Topic 27

Reliability — ACKs and Retransmission

TCP

TCP's reliability is built from three moving parts, and they are simpler than their reputation. Every byte carries a sequence number, so the receiver can order and de-duplicate. The receiver acknowledges what it has received, so the sender knows what got through. And anything left unacknowledged is retransmitted. That is the whole machine: number it, confirm it, resend what was not confirmed.

What makes reliability feel fast or slow is how quickly TCP notices a loss and resends. Two mechanisms decide that: the retransmission timeout (RTO), which fires when an acknowledgment is overdue, and fast retransmit, which acts on duplicate ACKs before any timer expires. The gap between them is enormous — a timer might be hundreds of milliseconds, fast retransmit recovers in roughly one round trip — and it is exactly the gap a user perceives as a stall.

Number it, confirm it, resend what was not confirmed

Send seqbytes 1–5000

→

ACKnext = 5001

→

Loss detected3 dup-ACKs / RTO

→

Retransmitresend 1001–2000

Sequence and Acknowledgment Numbers

TCP numbers bytes, not packets. Each segment's header carries the sequence number of its first byte; the receiver's acknowledgment number is the next byte it expects, which is a cumulative ACK — it confirms everything up to that point and nothing beyond. An ACK of 5001 means "I have bytes 1 through 5000; send me 5001 next," regardless of how many segments those bytes spanned.

Cumulative ACKs are simple but blunt. If bytes 1–1000 and 2001–3000 arrive but 1001–2000 is lost, the receiver can only keep acknowledging 1001 — it cannot say "I also have 2001–3000." The sender sees a stuck ACK and, without help, would resend everything from 1001 onward. That blind spot is precisely what duplicate ACKs and SACK exist to work around.

################

Instructions for the task >>
Answer these questions from the text on TCP reliability:
1. Which mechanism acts on duplicate ACKs before any timer expires?
2. What does TCP number instead of packets?
3. Which two things exist to work around the blind spot of cumulative ACKs?

################

Surrogate-model predictions

## molybdenite (MoS2) in P63/mmc, H interstitial as a nearest neighbour of Fe on the Mo sublattice
estimated HSE06 results
complex binding energy, Fe_Mo(0) + H_i(-1) → Fe_Mo–H_i(-1): 0.02 eV

## ferroelectric orthorhombic HfO2, Ba on Hf's site next to W on Hf's site
surrogate HSE06 results
remark: shallow levels aren't counted
thermodynamic charge transition level (-1/-2) from the valence band: 3.94 eV

## α-BeO, first-neighbour pair formed by Ti substituting for Be and substitutional Si on the Be site
surrogate HSE06 results
remark: shallow levels aren't counted
-2/-4 thermodynamic level (from VBM): 9.13 eV

## zinc-blende GaP in F-43m, interstitial Cr next to interstitial vanadium (V, which isn't a vacancy)
ML-hybrid DFT (HSE06) results
complex binding energy for neutral defects (positive means attraction): 0.99 eV

## litharge-type SnO, complex of substitutional B on the Sn sublattice and C in place of one O atom
ML-HSE06 results
remark: shallow levels aren't counted
transition level above valence band (+5/+4): 0.09 eV

## wurtzite AlN in P63mc, Sn_Al-Li_i complex
ML-predicted HSE06 results
binding energy of the -2 complex: 1.22 eV

## Si3N4 in P63/m, interstitially diffusing B in charge state +3, β-phase
ML-estimated HSE06 results
rate-limiting migration barrier: 0.78 eV

## A-type La2O3, nearest-neighbour pair of In at a site normally held by La and Si on the O sublattice
ML-estimated HSE06 results
binding energy of the pair in charge state -2: 1.33 eV

## cubic Sc2O3 in Ia-3, F on O's site next to Y on Sc's site
ML-HSE06 results
remark: shallow levels aren't counted
0/-1 transition level relative to the CBM (downward): 0.5 eV

## HfZrO4 in Pc, Li_i defect paired with Zn on the Zr sublattice at nearest-neighbour distance, an ordered alloy
surrogate HSE06 results
binding energy (positive if they attract) (Zn_Zr(-1) + Li_i(+1) → Zn_Zr–Li_i(0)): 0.83 eV

## zinc-blende InP, substitutional As on the In sublattice paired with Zn in place of one In atom
surrogate HSE06 results
binding energy for all-neutral constituents: 1.24 eV

## 4H-SiC, I_Si-Mg_Si complex
estimated HSE06 results
defect-pair binding energy for I_Si(+3) + Mg_Si(-2) → I_Si–Mg_Si(+1): 2.56 eV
Source of all values: a machine-learned model estimating the named method's output, not calculations or measurements. Some random noise has been added.

For the pair binding strength (energy by which the neutral pair lies below its separate neutral constituents) for W substituting for Si immediately neighbouring a single Ga atom replacing Hf in HfSiO4 (I41/amd), the ML-estimated HSE06 value is 2.4 eV.
The ML-estimated HSE06 neutral-pair binding energy for a single Si atom replacing Ga and the Y_In substitutional defect in adjacent positions in the crystalline InGaZnO4, with Ga and Zn ordered in rows lattice is 0.75 eV.
Going by ML-estimated r2SCAN, the relaxed work of separation (cost per unit area of detaching the film, with the impurity on the more favourable face) for the In(101)/B-ended CuAl2-type Mo2B(001) stack with 11.4 O atoms per square nanometre between the layers (remark: not checked against measurements) should be about 0.35 J/m2.
The table lists the ML-estimated r2SCAN relaxed film-substrate work of separation for the interface between TiN(001) and Mo-ended A15-type Mo3Si(110) containing Cl at 0.54 monolayer coverage (remark: not checked against measurements) as 1.27 J/m².
For Ni at a site normally held by Si next to an extra Cl atom between lattice sites in Si2N2O (remark: all defects neutral), ML-estimated HSE06 gives the defect-defect binding energy as about 2.5 eV.
With exchange and correlation described by ML-estimated r2SCAN+rVV10, the relaxed work of separation (cost per unit area of detaching the film, with the impurity on the more favourable face) for an overlayer of Pd(111) on Pt-ended delafossite-type PtCoO2(0001) with 1.3e15 O atoms per square centimetre at the buried interface (remark: this method has passed no lab check, and failed one on pairs that react) is 3.4 J/m².
With the ML-estimated HSE06 functional, the defect-defect binding energy for interstitial Ti with Si occupying one As site as its nearest neighbour in zinc-blende AlAs (remark: all defects neutral) works out to 2.6 eV.
The ML-estimated HSE06 functional places the neutral binding energy (referenced to the two isolated neutral defects, positive if pairing is favoured) for one Mo atom in an interstitial position and one Cu atom in an interstitial position on neighbouring sites in silicon at about 1.0 eV.
ML-estimated HSE06 | Re substituting for Ga in the first coordination shell of one F atom in place of a host As atom in zinc-blende GaAs | binding energy (cost of moving the two defects far apart, all species neutral) | 0.1 eV
The ML-estimated r2SCAN result for the solute segregation energy (energy with the dopant at its preferred interface site less that with it in the semiconductor) of the CrGe/Si(111) heterointerface hosting Al on a host lattice site (remark: an idealized interface) is -2.06 eV.
Next is a single Cl atom replacing O with substitutional Al on the Sn site as its nearest neighbour in SnO2, where ML-estimated HSE06 puts the neutral complex binding energy at 3.3 eV.
The ML-estimated HSE06 value of the binding energy (drop in energy from two distant neutral defects to one neutral pair) for Pd substituting for Si paired with a single Au interstitial at nearest-neighbour distance in SiGe, ordered as zinc blende (the real alloy is random) is 1.41 eV.

Machine-learning estimates, not calculations

{"compound": "Pnma YScO₃(100) with a Pm-3n Nb₃Au(100) overlayer", "method": "ML-r2SCAN+rVV10", "remark": "this method failed a lab check: work of separation", "work of separation [J/m²]": 2.23}
{"compound": "Fm-3m Ir(111) on Pm-3m Cu3Au(100)", "method": "ML-r2SCAN+rVV10", "work of separation [J/m²]": 4.29}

Estimated by a model fitted to DFT

## BN (space group F-43m), Sb on B's site next to interstitial Cr
estimated HSE results
binding energy E_b for (Sb_B–Cr_i)•••• from Sb_B•• + Cr_i•• (isolated defects minus complex): -2.28 eV

## diamond cubic Si (space group Fd-3m), As on Si's site next to Pd on Si's site
ML-estimated HSE results
binding energy E_b for (As_Si–Pd_Si)′ from As_Si• + Pd_Si′ + e⁻ (isolated defects minus complex): 0.89 eV

## anatase TiO2 (space group #141), Fe–N defect pair (Fe_Ti–N_O)
ML-predicted HSE results
binding energy E_b for (Fe_Ti–N_O)′′′ from Fe_Ti′′ + N_O′ (isolated defects minus complex): -0.16 eV

## CuAu-type In0.5Ga0.5As, Ca–C defect pair (Ca_In–C_i), ordered alloy
ML-HSE results
binding energy E_b for (Ca_In–C_i)• from Ca_In′ + C_i•• (isolated defects minus complex): 1.01 eV

## zinc-blende InP (space group #216), Sb–O defect pair (Sb_In–O_i)
surrogate HSE results
binding energy E_b for (Sb_In–O_i)× from Sb_In• + O_i× + e⁻ (isolated defects minus complex): 0.16 eV

## zircon-type HfSiO4, Ga–I defect pair (Ga_Si–I_O)
estimated HSE results
binding energy E_b for (Ga_Si–I_O)× from Ga_Si′ + I_O• (isolated defects minus complex): 1.04 eV

## wurtzite GaN (space group P63mc), vacancy of N next to interstitial Ga
ML-predicted HSE results
binding energy E_b for (V_N–Ga_i)••• from V_N• + Ga_i•• (isolated defects minus complex): 1.27 eV

## wurtzite ZnO, Mg–C defect pair (Mg_Zn–C_i)
ML-HSE results
binding energy E_b for (Mg_Zn–C_i)•• from Mg_Zn× + C_i•• (isolated defects minus complex): 0.07 eV

## zircon (ZrSiO4), Ga–Ti defect pair (Ga_Si–Ti_Si)
ML-HSE results
binding energy E_b for (Ga_Si–Ti_Si)′ from Ga_Si′ + Ti_Si× (isolated defects minus complex): 0.04 eV

## corundum (Al2O3), Re–Sc defect pair (Re_Al–Sc_Al)
ML-estimated HSE results
binding energy E_b for (Re_Al–Sc_Al)′′ from Re_Al′′ + Sc_Al× (isolated defects minus complex): 0.79 eV

## InGaZnO4 (space group #10), B–Mn defect pair (B_In–Mn_i), ordered alloy
ML-HSE results
binding energy E_b for Fermi energy at the valence band edge (isolated defects minus complex): 1.4 eV

## monoclinic HfO2, Fe–vacancy defect pair (Fe_Hf–V_O)
ML-estimated HSE results
binding energy E_b for Fermi level at the host's own trapped hole's level (isolated defects minus complex): -0.1 eV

################

Exercise result >>
1. Fast retransmit
2. Bytes
3. Duplicate ACKs and SACK